#### EXPLORE THE MATERIAL:
[A] Answer these questions from the Monte Carlo readme below.
(i) In which two languages is the Monte Carlo routine given?
(ii) What function must the user assign in the main code so that the price can be computed?
(iii) What bounds are stated for the integer ndim?
[B] List every file name that appears with an extension in the Monte Carlo readme below, including its heading.

#### SUPPLIED PASSAGE:
Monte_Carlo_readme.txt

Two versions of a  Monte Carlo routine are given, the first one in C and the second one 
in Fortran 90. These routines recall the dynamic link routines UnivPM_MathFinSolver1_2.dll 
and UnivPM_MathFinSolver1_3.dll to compute the first order approximation to the transition 
probability density p contained in the power series expansion in the correlation coefficients 
defined in Section 3. The user must assign the payoff function of the financial product 
considered in the main code provided (C or Fortran) in order to allow the computation of the
corresponding price evaluating the integral (2.1) with the Monte Carlo routine provided here.




The user in the main program that contain the Monte Carlo routine must assign:

C main code
int ndim        : number of spatial variables (1<ndim<102). The integer ndim is the number of underlyings
                  considered. Note that ndim is the same as nv in the software library UnivPM_MathFinSolver1.

#### STORED DATA:
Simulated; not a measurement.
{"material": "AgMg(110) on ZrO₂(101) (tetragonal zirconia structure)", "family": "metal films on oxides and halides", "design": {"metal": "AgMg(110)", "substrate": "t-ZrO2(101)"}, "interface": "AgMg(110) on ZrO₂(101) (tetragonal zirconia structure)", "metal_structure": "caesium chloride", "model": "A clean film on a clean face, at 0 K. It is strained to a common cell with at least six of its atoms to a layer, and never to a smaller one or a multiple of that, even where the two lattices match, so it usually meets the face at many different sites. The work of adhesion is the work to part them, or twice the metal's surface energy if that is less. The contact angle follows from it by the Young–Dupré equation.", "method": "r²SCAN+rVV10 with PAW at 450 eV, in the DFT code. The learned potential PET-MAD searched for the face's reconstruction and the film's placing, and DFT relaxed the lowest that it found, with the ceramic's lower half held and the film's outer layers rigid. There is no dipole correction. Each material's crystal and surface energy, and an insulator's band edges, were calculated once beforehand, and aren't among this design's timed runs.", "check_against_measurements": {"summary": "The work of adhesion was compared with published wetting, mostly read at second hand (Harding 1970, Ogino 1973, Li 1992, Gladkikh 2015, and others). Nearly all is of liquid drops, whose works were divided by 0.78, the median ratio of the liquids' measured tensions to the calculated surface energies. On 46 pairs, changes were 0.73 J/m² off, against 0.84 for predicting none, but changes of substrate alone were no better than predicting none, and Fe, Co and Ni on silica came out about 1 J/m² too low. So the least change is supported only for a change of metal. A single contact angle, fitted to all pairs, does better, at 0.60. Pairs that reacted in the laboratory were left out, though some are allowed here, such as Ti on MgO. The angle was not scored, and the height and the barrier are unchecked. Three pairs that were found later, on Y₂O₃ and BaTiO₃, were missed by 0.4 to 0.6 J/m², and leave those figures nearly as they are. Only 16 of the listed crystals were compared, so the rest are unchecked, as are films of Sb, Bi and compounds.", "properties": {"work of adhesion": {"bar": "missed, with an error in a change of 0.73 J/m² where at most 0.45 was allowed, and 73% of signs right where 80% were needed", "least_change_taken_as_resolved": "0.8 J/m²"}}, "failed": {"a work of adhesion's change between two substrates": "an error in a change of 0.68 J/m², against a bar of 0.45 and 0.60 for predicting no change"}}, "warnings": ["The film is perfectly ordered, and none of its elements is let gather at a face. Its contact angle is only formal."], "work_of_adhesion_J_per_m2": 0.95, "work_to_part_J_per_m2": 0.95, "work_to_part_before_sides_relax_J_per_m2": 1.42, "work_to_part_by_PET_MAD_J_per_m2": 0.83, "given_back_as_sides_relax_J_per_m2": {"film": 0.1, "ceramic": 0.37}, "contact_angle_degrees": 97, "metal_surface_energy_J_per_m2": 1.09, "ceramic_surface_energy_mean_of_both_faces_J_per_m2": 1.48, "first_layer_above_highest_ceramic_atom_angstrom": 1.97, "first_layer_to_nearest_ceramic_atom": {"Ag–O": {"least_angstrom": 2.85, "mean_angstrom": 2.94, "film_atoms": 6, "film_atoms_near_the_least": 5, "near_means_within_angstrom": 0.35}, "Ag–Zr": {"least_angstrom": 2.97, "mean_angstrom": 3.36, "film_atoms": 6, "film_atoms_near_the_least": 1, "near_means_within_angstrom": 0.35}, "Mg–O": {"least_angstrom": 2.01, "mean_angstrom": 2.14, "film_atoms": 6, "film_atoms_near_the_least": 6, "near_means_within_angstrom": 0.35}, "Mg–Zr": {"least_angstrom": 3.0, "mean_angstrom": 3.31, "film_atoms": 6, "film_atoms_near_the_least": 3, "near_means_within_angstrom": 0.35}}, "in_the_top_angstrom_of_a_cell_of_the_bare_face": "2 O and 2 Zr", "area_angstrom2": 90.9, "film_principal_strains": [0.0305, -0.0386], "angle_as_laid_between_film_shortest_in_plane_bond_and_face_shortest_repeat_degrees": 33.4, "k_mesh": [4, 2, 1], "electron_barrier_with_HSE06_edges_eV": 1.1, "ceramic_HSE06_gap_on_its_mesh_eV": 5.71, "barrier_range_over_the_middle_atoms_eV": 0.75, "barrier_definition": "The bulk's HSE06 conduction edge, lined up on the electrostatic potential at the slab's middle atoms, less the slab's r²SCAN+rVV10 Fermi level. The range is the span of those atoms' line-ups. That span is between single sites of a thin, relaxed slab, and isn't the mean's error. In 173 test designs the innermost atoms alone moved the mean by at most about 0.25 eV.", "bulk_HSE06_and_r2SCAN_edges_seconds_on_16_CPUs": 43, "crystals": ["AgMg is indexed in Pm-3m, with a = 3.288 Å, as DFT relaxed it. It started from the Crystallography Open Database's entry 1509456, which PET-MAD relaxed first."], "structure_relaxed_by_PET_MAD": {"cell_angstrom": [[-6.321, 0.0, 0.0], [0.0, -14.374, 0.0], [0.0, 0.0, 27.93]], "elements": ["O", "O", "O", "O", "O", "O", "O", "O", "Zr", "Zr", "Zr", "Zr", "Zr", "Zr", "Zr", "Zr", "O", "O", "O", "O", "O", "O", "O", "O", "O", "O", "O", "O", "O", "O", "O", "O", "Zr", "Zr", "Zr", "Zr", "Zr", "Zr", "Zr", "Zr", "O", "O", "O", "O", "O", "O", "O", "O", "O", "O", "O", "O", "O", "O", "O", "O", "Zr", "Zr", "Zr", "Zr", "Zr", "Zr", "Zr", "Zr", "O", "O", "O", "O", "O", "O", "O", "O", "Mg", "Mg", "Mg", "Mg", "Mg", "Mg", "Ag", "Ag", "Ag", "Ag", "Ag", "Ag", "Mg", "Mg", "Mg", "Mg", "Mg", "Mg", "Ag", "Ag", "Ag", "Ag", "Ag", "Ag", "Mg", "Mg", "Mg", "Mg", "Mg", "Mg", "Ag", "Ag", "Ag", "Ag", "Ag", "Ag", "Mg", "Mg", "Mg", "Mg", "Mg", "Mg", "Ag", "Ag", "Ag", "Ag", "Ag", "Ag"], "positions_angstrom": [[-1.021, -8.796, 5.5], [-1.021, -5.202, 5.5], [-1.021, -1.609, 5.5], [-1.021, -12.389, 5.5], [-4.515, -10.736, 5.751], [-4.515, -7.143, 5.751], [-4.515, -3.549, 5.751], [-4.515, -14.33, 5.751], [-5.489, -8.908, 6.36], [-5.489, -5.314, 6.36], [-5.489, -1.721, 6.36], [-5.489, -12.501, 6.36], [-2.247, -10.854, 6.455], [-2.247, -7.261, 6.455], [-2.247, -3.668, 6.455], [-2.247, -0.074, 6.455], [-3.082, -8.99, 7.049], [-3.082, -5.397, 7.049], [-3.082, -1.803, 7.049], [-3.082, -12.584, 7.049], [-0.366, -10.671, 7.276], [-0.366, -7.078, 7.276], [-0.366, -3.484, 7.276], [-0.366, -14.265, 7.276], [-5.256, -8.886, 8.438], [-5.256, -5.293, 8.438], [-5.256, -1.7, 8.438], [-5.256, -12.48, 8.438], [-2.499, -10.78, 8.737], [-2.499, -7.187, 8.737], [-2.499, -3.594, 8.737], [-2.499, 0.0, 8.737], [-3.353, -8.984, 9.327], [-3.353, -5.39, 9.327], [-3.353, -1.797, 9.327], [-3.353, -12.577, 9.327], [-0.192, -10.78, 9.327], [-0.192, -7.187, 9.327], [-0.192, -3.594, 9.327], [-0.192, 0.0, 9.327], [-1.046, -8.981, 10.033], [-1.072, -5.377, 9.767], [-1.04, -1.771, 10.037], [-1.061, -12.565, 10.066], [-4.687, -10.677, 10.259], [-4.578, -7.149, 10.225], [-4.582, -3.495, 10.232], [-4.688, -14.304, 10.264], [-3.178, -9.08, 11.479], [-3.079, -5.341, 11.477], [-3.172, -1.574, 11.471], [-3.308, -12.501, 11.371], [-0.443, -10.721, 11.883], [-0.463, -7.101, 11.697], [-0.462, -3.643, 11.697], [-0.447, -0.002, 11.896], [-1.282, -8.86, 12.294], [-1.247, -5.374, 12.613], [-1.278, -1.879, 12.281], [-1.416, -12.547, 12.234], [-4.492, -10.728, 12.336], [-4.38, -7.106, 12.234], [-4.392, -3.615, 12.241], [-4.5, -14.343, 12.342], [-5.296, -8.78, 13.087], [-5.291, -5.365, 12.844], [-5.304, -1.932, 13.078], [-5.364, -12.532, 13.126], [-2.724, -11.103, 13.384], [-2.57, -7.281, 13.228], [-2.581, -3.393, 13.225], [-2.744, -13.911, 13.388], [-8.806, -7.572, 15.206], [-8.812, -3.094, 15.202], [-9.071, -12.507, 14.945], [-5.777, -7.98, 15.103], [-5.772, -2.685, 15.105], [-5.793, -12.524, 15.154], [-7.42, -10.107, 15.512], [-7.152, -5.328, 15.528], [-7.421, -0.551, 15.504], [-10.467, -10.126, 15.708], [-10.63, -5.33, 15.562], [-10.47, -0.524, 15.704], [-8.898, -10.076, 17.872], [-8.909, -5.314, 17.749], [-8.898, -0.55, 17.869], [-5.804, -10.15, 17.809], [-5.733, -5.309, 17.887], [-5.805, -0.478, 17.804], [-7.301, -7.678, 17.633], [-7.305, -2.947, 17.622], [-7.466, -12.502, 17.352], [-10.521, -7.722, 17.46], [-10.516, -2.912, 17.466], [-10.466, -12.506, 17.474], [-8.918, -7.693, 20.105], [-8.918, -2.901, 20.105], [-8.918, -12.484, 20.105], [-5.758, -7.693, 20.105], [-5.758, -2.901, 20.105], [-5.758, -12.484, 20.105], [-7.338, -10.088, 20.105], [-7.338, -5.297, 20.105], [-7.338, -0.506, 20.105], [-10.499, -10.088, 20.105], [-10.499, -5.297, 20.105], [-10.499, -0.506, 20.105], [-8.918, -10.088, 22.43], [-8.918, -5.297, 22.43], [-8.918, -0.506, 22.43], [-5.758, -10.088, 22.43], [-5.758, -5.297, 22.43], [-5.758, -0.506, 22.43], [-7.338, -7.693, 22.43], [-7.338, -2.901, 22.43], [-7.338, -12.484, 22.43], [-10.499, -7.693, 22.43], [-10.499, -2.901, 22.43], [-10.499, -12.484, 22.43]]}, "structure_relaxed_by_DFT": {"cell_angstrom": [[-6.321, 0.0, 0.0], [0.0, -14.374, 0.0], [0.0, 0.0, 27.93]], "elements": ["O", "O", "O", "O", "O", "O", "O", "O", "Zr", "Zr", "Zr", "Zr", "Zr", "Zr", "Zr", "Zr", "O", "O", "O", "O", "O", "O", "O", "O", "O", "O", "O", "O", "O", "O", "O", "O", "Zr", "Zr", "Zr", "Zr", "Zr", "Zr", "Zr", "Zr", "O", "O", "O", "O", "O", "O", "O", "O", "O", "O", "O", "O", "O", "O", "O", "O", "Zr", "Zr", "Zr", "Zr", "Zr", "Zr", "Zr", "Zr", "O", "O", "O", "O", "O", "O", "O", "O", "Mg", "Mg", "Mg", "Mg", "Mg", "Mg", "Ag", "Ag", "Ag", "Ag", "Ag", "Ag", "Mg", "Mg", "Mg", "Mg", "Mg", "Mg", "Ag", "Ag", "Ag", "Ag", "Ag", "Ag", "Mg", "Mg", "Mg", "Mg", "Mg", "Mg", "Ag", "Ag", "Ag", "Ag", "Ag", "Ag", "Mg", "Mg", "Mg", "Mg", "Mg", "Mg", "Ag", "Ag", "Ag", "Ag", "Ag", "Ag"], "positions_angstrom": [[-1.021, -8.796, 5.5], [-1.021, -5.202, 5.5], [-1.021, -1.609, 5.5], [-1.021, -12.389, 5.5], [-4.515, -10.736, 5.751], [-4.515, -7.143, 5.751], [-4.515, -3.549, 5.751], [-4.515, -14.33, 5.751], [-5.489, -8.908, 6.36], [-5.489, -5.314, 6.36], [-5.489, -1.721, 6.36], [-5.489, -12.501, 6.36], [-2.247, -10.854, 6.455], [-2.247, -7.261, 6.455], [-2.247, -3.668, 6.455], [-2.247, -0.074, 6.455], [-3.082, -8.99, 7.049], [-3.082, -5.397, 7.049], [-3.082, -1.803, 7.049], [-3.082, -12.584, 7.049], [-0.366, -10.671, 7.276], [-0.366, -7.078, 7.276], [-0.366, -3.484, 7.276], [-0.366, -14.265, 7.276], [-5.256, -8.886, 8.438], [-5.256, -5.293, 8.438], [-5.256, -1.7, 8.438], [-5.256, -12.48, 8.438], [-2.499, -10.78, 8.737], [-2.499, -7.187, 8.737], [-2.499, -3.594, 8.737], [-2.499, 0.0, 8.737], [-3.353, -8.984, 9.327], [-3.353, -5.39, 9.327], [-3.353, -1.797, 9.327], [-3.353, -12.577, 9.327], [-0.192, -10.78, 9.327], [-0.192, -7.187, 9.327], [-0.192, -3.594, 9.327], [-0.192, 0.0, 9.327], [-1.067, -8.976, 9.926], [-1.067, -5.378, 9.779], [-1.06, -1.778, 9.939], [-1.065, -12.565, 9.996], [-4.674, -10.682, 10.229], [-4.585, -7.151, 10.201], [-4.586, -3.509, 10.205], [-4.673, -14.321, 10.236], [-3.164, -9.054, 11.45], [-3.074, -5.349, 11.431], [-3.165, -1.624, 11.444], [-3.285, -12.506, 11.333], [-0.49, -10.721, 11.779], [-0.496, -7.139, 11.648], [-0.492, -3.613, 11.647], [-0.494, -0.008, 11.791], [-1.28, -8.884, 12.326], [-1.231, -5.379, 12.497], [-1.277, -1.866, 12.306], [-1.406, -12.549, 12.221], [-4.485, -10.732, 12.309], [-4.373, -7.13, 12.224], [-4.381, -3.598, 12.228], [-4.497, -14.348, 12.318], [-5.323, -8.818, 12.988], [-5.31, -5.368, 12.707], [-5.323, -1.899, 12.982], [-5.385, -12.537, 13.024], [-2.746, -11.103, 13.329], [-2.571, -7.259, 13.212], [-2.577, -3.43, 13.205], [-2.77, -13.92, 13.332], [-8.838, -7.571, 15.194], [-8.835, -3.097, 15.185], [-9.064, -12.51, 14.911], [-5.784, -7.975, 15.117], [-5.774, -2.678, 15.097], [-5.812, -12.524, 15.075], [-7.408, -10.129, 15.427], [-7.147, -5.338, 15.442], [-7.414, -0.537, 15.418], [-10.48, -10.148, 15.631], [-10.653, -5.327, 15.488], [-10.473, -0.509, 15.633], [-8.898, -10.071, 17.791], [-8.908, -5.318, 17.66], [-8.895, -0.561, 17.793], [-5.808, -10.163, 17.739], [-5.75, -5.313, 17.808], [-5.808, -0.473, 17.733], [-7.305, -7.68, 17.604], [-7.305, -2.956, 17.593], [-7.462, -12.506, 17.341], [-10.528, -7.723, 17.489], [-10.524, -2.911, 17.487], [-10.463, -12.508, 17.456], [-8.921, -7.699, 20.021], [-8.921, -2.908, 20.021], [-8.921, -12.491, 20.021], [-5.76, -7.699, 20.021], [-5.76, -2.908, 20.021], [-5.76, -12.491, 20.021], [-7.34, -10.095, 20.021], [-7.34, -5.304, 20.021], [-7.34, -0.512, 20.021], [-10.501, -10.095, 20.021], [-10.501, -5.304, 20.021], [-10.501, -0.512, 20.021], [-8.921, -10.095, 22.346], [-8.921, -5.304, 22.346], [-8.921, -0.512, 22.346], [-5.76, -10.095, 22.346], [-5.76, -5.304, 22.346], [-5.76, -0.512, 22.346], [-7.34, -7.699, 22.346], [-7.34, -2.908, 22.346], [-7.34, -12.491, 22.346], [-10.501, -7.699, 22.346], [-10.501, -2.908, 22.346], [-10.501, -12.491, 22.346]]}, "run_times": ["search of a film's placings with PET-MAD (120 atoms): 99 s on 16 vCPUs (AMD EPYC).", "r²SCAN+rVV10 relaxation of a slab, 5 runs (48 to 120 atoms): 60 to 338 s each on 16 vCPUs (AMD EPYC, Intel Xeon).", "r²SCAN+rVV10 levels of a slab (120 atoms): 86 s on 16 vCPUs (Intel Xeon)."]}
...
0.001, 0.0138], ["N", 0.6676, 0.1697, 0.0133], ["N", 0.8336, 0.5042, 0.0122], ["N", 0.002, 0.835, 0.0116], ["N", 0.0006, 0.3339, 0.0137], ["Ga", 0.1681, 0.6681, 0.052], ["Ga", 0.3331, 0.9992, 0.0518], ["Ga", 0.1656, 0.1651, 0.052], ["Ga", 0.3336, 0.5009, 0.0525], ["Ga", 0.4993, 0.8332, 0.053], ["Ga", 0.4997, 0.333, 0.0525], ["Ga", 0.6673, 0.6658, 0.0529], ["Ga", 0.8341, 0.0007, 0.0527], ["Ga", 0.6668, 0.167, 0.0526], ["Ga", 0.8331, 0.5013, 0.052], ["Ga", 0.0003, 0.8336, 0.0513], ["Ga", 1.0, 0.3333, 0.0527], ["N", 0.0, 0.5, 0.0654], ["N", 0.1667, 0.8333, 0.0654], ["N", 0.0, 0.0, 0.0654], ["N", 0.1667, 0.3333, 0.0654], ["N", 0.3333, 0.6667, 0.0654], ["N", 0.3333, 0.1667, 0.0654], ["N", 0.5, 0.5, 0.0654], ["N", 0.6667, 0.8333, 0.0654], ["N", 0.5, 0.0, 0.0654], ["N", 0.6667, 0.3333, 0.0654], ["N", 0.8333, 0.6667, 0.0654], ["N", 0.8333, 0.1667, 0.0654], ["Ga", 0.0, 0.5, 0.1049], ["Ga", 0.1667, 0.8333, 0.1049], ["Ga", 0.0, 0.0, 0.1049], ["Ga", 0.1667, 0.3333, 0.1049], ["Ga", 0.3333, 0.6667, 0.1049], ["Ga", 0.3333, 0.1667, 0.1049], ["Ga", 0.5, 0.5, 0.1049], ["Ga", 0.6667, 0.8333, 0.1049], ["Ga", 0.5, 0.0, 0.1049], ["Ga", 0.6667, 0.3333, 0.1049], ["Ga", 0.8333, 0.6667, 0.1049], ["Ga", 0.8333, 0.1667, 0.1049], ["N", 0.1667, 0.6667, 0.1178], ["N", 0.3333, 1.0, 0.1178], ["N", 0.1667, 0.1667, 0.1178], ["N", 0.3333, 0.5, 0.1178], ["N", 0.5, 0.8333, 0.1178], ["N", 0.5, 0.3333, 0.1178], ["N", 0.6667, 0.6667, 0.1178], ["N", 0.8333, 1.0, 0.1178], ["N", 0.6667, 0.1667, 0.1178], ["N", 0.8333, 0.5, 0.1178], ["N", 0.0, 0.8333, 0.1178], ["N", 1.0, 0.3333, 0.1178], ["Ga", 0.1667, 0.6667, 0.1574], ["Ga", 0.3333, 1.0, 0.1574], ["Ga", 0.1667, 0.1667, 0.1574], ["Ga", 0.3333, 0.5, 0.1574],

#### ANSWERS BY ITEM:
[A]
(i) C and Fortran 90.
(ii) The payoff function of the financial product considered.
(iii) It must be greater than 1 and less than 102.

[B]
Monte_Carlo_readme.txt
UnivPM_MathFinSolver1_2.dll
UnivPM_MathFinSolver1_3.dll